[Task instructions]
Below are the records. Retype exactly the lines between the lines holding "atom 0.361 μB" and "4.826 10⁵ m/s", inclusive.

##########

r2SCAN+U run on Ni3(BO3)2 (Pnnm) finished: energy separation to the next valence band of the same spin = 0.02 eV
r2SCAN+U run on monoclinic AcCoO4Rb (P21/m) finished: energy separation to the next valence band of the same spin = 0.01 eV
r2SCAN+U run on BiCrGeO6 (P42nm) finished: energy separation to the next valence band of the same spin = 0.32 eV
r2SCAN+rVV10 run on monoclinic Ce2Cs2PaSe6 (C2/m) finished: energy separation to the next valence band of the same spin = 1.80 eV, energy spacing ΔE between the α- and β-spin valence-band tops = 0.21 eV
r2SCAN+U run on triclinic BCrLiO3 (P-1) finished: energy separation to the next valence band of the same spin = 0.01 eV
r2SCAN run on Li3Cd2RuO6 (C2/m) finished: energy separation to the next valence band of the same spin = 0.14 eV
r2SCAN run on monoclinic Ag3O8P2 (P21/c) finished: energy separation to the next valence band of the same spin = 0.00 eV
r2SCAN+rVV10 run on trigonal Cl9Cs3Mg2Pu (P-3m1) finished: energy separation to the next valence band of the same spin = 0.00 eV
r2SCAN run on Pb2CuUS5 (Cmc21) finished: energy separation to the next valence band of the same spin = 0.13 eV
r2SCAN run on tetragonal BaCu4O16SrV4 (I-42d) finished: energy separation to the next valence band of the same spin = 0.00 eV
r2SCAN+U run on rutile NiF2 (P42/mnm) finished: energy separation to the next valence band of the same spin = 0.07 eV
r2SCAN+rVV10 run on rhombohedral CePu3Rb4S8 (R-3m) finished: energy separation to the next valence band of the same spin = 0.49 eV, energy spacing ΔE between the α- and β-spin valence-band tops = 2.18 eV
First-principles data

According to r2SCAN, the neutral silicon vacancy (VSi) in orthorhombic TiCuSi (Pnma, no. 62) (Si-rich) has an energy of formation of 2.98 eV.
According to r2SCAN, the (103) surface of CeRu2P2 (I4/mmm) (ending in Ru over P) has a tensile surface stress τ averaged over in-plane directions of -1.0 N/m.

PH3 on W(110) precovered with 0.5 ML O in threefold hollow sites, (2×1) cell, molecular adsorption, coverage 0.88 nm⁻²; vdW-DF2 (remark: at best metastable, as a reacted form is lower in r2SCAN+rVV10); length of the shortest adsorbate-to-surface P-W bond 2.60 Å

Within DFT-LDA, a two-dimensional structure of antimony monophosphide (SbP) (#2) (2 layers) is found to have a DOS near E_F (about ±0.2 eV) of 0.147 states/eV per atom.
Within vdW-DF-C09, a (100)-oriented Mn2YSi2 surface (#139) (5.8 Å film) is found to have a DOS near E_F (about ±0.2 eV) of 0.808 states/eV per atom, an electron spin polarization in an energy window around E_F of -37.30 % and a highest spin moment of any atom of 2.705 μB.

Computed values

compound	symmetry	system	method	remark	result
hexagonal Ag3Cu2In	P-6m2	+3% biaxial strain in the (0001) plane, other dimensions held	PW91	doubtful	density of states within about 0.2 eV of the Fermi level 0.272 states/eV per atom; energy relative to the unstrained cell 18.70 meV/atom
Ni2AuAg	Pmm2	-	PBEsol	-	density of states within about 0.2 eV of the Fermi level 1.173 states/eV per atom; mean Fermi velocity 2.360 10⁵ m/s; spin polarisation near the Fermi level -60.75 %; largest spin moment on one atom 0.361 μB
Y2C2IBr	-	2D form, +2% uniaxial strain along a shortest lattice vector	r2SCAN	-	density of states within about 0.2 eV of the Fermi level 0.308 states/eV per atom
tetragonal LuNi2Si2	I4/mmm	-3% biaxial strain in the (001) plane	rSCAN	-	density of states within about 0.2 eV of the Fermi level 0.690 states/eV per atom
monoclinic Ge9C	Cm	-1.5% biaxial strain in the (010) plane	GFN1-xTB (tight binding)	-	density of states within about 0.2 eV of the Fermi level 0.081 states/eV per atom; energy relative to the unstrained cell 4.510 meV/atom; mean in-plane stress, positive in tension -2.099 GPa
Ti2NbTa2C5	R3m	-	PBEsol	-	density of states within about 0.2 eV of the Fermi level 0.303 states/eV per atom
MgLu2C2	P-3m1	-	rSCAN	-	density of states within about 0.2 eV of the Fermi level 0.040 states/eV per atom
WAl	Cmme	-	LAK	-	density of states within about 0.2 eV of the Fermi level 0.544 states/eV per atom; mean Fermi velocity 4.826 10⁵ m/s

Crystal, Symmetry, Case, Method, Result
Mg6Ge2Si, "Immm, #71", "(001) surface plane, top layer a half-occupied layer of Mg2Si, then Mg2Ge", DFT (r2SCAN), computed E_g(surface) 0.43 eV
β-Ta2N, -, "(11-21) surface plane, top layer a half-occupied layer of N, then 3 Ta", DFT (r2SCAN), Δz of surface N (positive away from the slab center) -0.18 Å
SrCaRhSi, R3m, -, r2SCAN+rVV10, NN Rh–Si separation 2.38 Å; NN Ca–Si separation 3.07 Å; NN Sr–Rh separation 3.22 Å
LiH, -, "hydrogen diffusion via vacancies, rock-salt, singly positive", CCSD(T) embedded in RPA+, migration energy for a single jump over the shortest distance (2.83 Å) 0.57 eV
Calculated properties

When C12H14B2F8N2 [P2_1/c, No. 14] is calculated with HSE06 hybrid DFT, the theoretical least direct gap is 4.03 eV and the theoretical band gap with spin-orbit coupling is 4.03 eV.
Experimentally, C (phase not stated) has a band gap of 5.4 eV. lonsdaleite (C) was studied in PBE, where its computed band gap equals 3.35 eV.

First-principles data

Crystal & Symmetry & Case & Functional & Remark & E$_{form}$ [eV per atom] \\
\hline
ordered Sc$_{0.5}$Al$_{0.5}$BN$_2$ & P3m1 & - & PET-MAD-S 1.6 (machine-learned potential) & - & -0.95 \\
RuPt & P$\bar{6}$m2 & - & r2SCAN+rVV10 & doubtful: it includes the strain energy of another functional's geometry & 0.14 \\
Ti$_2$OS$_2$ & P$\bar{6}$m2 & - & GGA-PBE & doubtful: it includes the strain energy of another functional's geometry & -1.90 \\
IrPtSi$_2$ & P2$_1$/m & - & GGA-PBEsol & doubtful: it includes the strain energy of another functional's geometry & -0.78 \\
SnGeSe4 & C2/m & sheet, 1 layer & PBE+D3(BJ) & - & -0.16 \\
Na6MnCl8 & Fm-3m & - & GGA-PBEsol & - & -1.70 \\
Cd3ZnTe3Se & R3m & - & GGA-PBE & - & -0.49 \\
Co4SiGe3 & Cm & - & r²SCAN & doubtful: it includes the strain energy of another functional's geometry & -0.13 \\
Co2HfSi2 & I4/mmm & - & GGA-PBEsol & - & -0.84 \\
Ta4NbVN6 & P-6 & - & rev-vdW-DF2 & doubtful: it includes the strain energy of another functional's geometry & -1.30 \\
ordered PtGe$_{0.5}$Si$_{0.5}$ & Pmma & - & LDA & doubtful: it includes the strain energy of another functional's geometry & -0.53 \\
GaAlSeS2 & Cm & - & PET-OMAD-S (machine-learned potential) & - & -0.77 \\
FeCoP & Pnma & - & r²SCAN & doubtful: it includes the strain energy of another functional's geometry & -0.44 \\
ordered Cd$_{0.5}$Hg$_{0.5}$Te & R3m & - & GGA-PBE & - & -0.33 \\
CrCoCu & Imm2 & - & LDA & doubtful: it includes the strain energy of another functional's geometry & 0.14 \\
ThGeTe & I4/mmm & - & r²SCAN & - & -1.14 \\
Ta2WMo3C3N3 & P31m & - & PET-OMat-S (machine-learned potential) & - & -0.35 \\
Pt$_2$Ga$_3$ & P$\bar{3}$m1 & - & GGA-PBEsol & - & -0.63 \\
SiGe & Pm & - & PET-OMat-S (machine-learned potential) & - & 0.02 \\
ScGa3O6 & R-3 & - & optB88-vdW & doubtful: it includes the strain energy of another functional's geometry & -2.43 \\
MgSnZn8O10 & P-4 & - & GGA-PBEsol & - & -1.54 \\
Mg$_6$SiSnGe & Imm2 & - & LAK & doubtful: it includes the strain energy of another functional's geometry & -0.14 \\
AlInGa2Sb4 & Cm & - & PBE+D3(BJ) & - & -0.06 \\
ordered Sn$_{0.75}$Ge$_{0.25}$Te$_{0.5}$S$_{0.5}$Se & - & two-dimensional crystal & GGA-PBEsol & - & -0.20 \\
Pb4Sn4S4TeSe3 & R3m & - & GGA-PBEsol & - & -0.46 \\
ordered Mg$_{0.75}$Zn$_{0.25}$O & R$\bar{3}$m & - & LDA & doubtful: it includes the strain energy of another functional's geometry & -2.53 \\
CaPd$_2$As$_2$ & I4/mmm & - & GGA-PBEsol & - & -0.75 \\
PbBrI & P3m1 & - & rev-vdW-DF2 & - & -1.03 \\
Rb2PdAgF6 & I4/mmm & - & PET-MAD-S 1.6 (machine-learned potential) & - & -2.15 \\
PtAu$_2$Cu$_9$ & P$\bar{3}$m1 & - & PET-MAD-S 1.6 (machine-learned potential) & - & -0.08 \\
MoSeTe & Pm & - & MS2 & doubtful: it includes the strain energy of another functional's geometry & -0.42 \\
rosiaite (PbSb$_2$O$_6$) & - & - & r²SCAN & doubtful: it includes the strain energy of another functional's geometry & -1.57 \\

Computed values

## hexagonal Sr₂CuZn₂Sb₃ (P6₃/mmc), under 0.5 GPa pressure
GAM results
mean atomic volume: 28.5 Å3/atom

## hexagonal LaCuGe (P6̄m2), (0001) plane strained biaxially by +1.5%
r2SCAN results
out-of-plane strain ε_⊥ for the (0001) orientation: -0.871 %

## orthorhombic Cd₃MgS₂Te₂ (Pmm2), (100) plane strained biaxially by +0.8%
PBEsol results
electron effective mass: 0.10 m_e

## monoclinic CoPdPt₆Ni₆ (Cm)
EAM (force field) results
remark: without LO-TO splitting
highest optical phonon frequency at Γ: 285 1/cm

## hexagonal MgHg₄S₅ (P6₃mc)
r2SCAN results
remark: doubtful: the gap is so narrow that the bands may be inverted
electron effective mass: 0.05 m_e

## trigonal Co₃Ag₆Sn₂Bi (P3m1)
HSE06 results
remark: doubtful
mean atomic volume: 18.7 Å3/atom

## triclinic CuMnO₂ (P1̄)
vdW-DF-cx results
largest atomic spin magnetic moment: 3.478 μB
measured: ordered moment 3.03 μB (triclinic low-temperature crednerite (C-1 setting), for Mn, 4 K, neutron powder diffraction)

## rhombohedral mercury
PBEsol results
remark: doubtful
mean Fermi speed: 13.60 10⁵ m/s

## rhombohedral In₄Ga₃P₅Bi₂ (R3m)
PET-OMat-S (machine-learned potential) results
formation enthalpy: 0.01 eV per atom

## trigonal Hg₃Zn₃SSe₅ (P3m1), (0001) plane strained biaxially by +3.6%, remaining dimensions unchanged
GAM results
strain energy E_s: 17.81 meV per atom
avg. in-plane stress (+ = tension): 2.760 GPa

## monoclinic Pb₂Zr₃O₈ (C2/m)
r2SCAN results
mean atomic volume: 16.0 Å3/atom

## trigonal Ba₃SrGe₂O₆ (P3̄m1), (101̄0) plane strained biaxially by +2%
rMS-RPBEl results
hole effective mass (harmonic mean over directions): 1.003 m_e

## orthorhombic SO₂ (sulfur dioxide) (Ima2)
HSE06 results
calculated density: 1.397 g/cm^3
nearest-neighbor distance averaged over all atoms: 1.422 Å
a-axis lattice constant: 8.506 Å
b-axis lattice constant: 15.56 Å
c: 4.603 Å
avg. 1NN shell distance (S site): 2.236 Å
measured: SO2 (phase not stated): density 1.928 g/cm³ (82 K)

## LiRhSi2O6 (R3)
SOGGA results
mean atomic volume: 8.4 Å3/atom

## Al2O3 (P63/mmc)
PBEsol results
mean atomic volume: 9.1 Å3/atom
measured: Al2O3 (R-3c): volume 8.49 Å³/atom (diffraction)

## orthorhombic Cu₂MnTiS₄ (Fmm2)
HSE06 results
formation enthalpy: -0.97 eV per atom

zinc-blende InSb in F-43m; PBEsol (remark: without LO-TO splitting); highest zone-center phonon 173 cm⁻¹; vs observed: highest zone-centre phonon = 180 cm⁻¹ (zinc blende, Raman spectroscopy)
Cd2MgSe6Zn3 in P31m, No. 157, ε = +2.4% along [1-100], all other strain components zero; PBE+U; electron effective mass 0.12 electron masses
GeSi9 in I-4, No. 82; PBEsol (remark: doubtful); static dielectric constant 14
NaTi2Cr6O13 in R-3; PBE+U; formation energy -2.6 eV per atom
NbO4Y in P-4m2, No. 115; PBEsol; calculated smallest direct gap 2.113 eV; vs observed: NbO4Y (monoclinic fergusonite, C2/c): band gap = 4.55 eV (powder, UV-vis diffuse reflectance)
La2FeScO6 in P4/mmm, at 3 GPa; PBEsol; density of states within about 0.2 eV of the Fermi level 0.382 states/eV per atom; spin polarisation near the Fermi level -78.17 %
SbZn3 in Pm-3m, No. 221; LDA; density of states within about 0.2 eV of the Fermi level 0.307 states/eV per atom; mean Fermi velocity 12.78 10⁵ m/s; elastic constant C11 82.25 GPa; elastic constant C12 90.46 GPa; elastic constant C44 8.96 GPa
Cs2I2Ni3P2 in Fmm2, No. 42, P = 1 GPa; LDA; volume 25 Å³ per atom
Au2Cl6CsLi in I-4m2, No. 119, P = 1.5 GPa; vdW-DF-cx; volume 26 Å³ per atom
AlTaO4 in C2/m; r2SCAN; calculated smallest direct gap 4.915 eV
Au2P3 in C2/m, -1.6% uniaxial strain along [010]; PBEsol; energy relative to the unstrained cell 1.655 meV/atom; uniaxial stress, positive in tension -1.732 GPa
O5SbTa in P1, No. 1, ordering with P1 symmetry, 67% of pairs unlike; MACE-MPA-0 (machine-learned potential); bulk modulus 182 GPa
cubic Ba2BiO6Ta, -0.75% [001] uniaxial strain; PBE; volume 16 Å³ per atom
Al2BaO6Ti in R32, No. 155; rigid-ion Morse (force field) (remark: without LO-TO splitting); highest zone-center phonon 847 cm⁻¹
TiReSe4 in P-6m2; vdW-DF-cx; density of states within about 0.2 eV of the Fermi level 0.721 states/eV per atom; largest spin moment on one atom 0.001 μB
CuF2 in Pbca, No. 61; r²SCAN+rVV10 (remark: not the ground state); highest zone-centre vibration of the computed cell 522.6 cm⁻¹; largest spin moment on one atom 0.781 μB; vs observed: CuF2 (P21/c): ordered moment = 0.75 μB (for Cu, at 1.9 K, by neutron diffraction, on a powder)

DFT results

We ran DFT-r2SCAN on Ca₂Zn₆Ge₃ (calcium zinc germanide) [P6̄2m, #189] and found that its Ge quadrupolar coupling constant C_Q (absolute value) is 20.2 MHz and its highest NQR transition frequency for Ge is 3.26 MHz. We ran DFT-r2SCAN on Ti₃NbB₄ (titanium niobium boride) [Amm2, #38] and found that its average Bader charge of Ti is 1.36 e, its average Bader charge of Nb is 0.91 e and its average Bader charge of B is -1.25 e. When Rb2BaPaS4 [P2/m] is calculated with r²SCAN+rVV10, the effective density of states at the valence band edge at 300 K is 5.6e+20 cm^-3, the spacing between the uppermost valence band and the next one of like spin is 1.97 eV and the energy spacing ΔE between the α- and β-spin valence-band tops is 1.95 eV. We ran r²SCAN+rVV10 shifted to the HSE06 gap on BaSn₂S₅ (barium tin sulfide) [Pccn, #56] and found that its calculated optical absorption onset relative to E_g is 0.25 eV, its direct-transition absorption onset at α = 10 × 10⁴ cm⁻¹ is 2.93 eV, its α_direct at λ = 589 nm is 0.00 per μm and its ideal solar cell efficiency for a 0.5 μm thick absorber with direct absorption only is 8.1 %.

##########

[Solved problem]
Ni2AuAg	Pmm2	-	PBEsol	-	density of states within about 0.2 eV of the Fermi level 1.173 states/eV per atom; mean Fermi velocity 2.360 10⁵ m/s; spin polarisation near the Fermi level -60.75 %; largest spin moment on one atom 0.361 μB
Y2C2IBr	-	2D form, +2% uniaxial strain along a shortest lattice vector	r2SCAN	-	density of states within about 0.2 eV of the Fermi level 0.308 states/eV per atom
tetragonal LuNi2Si2	I4/mmm	-3% biaxial strain in the (001) plane	rSCAN	-	density of states within about 0.2 eV of the Fermi level 0.690 states/eV per atom
monoclinic Ge9C	Cm	-1.5% biaxial strain in the (010) plane	GFN1-xTB (tight binding)	-	density of states within about 0.2 eV of the Fermi level 0.081 states/eV per atom; energy relative to the unstrained cell 4.510 meV/atom; mean in-plane stress, positive in tension -2.099 GPa
Ti2NbTa2C5	R3m	-	PBEsol	-	density of states within about 0.2 eV of the Fermi level 0.303 states/eV per atom
MgLu2C2	P-3m1	-	rSCAN	-	density of states within about 0.2 eV of the Fermi level 0.040 states/eV per atom
WAl	Cmme	-	LAK	-	density of states within about 0.2 eV of the Fermi level 0.544 states/eV per atom; mean Fermi velocity 4.826 10⁵ m/s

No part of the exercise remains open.